Hena has asked for the wisdom of the Perl Monks concerning the following question:

Hello Monks,

I'm trying to do some matrix handling as fast as possible. Basicly i have a matrix like this
11	12	13
21	22	23
31	32	33
Now i need to transpose that. Originally i just read the whole matrix into memory as transposed arrays and wrote them out. Now this wont work when transposing to big files. Alternative way was to read one column at a time, but this will take a lot of time (perhaps would be faster to read 10 columns into 10 files, then cat them together).

Alternative way would be to read the whole file and write it out in binary format, allowing fast moving in file ((sys)?seek basicly) to get all numbers in correct order, so i can write the result. But how do i handle this?

I could use open, read, print and seek. Assuming that each column holds a double number (64-bits, right):
# loop for reading one column open (BINM,"<:raw"); read (BINM,$number,64); print OUTM "$number\t"; seek (BINM,64*$columns_number,1);
Or i could use sysread, syswrite, sysread and sysseek in similar manner as above. However, when i'm reading the original matrix file.
while (<MATRIX>) { chomp; my @numbers=split (/\t/,$_); # problem }
How do i write it out as doubles, into the binary file? Also if following values are also acceptable, how do they complicate things (case of characters could be set, but i'd prefer them to allow any case):
[+-]?inf NaN

Replies are listed 'Best First'.
Re: Binary file handling
by hawtin (Prior) on Mar 18, 2004 at 09:35 UTC

    To answer your exact question pack() and unpack() will let you read and write doubles. Look it up in your favorite Perl book, do a search here, then try testing things in the debugger.

_ _ _

◆ **WHAT IS REQUIRED**:
According to the thread on binary file handling, which two functions does hawtin say will let you read and write doubles?

◆ **EXERCISE DATA**:
_ _ _

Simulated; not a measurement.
{"series": "On surfaces of ZrF₄, a metal atom takes 1 Br in exchange for the surface's halide", "what_changes": "the face or the site", "about": "These values are gathered from the members' own records, and the series may have further members that aren't given here. A pair of members is compared in the methods that have both. The methods disagree on it if two put it in opposite orders, each by more than any stated margin, and it's otherwise too close to tell if one is within that margin. Signs are counted likewise. A percentage is null where the mean size is within the margin. Agreement between methods doesn't show that they're right.", "quantities": [{"quantity": "the energy to take up the last ligand from its acid, in eV", "methods_and_checks": ["A model of a step in thermal atomic layer etching. Materials and reagents are varied systematically, so this pair needn't be a known or workable etch. Each value is the energy of its equation's right side less the left, so a large positive one is a very unfavourable step. What isn't in square brackets is a gas. Each gas is the one written molecule, though some would condense or form dimers, as those of Al and Ga do strongly. Plane-wave PAW DFT, with no zero-point terms. Learned potentials proposed the structures, r²SCAN+rVV10 converged them, and any other method is a single point on those. RPBE has no dispersion term, so can put a state that dispersion binds, as it does a large adsorbed molecule, far too high. This sort missed our check against the temperatures at which chlorosilanes and TiCl₄ begin to etch fluoride powders, which tests only an order. Over 17 cases, the energy of an atom's whole removal from one flat face in r²SCAN+rVV10 put 28 of 38 like pairs (74%) in the 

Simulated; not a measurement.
{"material": "W in Au", "family": "solutes and stacking faults in silver and gold", "design": {"metal": "Au", "solute": "W"}, "subject": "A solute's effect on the intrinsic stacking fault of an fcc metal", "method": "The DFT code: r²SCAN with PAW at 420 eV and Gaussian smearing of 0.2 eV, extrapolated to none. Periodic stacks of six close-packed layers of four atoms, with and without an intrinsic fault, have their atoms relaxed in a fixed cell, on a mesh of 15×15×5 k-points, or 17×17×6 in Cu. A solute's volume comes from the stress in a cube of 108 atoms, which the learned potential PET-OMat relaxes first. It has 6×6×6 k-points, or 3×3×3 where a solute off centre leaves too little symmetry, which moved three solutes' volumes by 0.3 to 0.8 Å³. Solutes from Ti to Co, Nb to Ru and Ta to Os are given a starting spin. If PET-OMat finds that a rattle lowers any stack with the solute, all four start from its rattled minima. Those stacks, and the ones with spin in Ag or Au, have 11×11×4 k-points, or 13×13×5 in Cu.", "check_against_measurements": {"summary": "Six pure metals' faults were compared with the medians of electron microscopy's values (among them Cockayne 1971, Stobbs 1971, Jenkins 1972, Carter 1977, Mills 1989 and Balk 2001), and the ratio between two of them was about 30% off. Five solutes' slopes were 1.6 mJ/m² off for each at.%, against 2.7 for predicting no change: Sn in Ag (Ruff 1967), and in Cu, where ours were all steeper, Al (Carter 1977 and others), Mn (Phil. Mag. A 56, 161, 1987), Zn (Howie 1961) and Ge (J. Phys. Soc. Japan 18 Suppl. II, 118, 1963), the last two being single alloys of 8 to 10 at.% that we set against other studies' pure Cu. A sixth, Mg in Al (Kritzinger 1967), whose measured change is within its own error, was missed by 36. Those slopes took the pure metal as the zero. After tests in thicker stacks the third layer replaced it, and the same five are then 0.95 mJ/m² off, which is no fresh test. Differences between solutes were tested only within Cu, while nothing checks a solute in Au or the added volume.", "properties": {"slope of the stacking-fault energy": {"bar": "missed, with an error of 1.6 mJ/m² on five solutes in Cu and Ag, which is just at the bar and beats the 2.7 of predicting no change, though counting an imprecise measurement in Al would make both about 15, and the slope's zero has since been changed", "least_change_taken_as_resolved": "2.4 mJ/m² per at.%"}}}, "limits": "All is at 0 K. The solute takes the place of a metal atom and lies at random, so it doesn't gather at the fault, and whether it would dissolve or precipitate isn't tested. Each solute has six images of itself two bond lengths away in its layer, with their spins parallel. The third layer is the slope's zero, which leaves out whatever the solute does from afar, as by swelling the lattice. For six solutes in Cu, five of them picked since their third layer lay far from the pure metal's value, stacks of twelve layers gave slopes within 1.0 mJ/m² of these with their own farthest layer as the zero, and within 2.6 with the pure metal as the zero. All four slopes that were checked in Cu were 0.4 to 1.2 mJ/m² too negative, so the sign of a slope smaller than that is unsure. A solute with spin starts from one state in each cell, and no lower one is sought. In the DFT code, another start lowered the unrelaxed stack with the solute beside the fault by 0.04 to 0.06 eV for Ti in Ag, by 0.02 for V in Au, and by under 0.01 for six other pairs. There 0.01 eV is 0.4 mJ/m² in the slope, so the sign of Ti's in Ag is unsure.", "values": [{"property": "volume that one dissolved atom adds", "value": -1.04, "unit": "Å³"}, {"property": "stacking-fault energy of the pure metal", "value": 32.428, "unit": "mJ/m²"}, {"property": "slope of the stacking-fault energy", "value": 4.327, "unit": "mJ/m² per at.%"}], "report": "Au is fcc here, with a = 4.124 Å and a bulk modulus of 153 GPa.\nIn the grain, W (in place of one Au, 12 neighbours at 2.87 Å and the next at 4.17, +1.3 µB) changes the volume by -1.04 Å³, or -6% of one Au atom's. The learned potential PET-OMat relaxed that cell, and r²SCAN relaxed it further.\nAt 0 K, the intrinsic stacking fault of pure Au costs 32.4 mJ/m². With W as a quarter of the first, second or third layer from the fault, it costs 66.1, 42.5 or 27.2. In so thin a stack the solute's images can shift all three alike, so the third is taken as the zero. A random solution has the first two's differences from it on both sides of the fault, so each at.% changes the fault's energy by +4.33 mJ/m².\nW started with a spin, and keeps 1.9 µB with no fault, and 1.8, 1.8 and 1.8 µB with one.", "cells": [{"cell": "clean grain", "dft_version": "0.2.0", "k_mesh": [6, 6, 6], "energy_eV": -1421658.4147126144, "stress_GPa": [[-0.0061, 0.0, 0.0], [0.0, -0.0061, 0.0], [0.0, 0.0, -0.0061]], "total_site_moment_bohr_magnetons": 0.0, "start_made_by": "the ideal lattice", "start_angstrom": {"symbols": ["Au", "Au", "Au", "Au", "Au", "Au", "Au", "Au", "Au", "Au", "Au", "Au", "Au", "Au", "Au", "Au", "Au", "Au", "Au", "Au", "Au", "Au", "Au", "Au", "Au", "Au", "Au", "Au", "Au", "Au", "Au", "Au", "Au", "Au", "Au", "Au", "Au", "Au", "Au", "Au", "Au", "Au", "Au", "Au", "Au", "Au", "Au", "Au", "Au", "Au", "Au",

_ _ _

◆ **RESPONSE BELOW**:
pack() and unpack()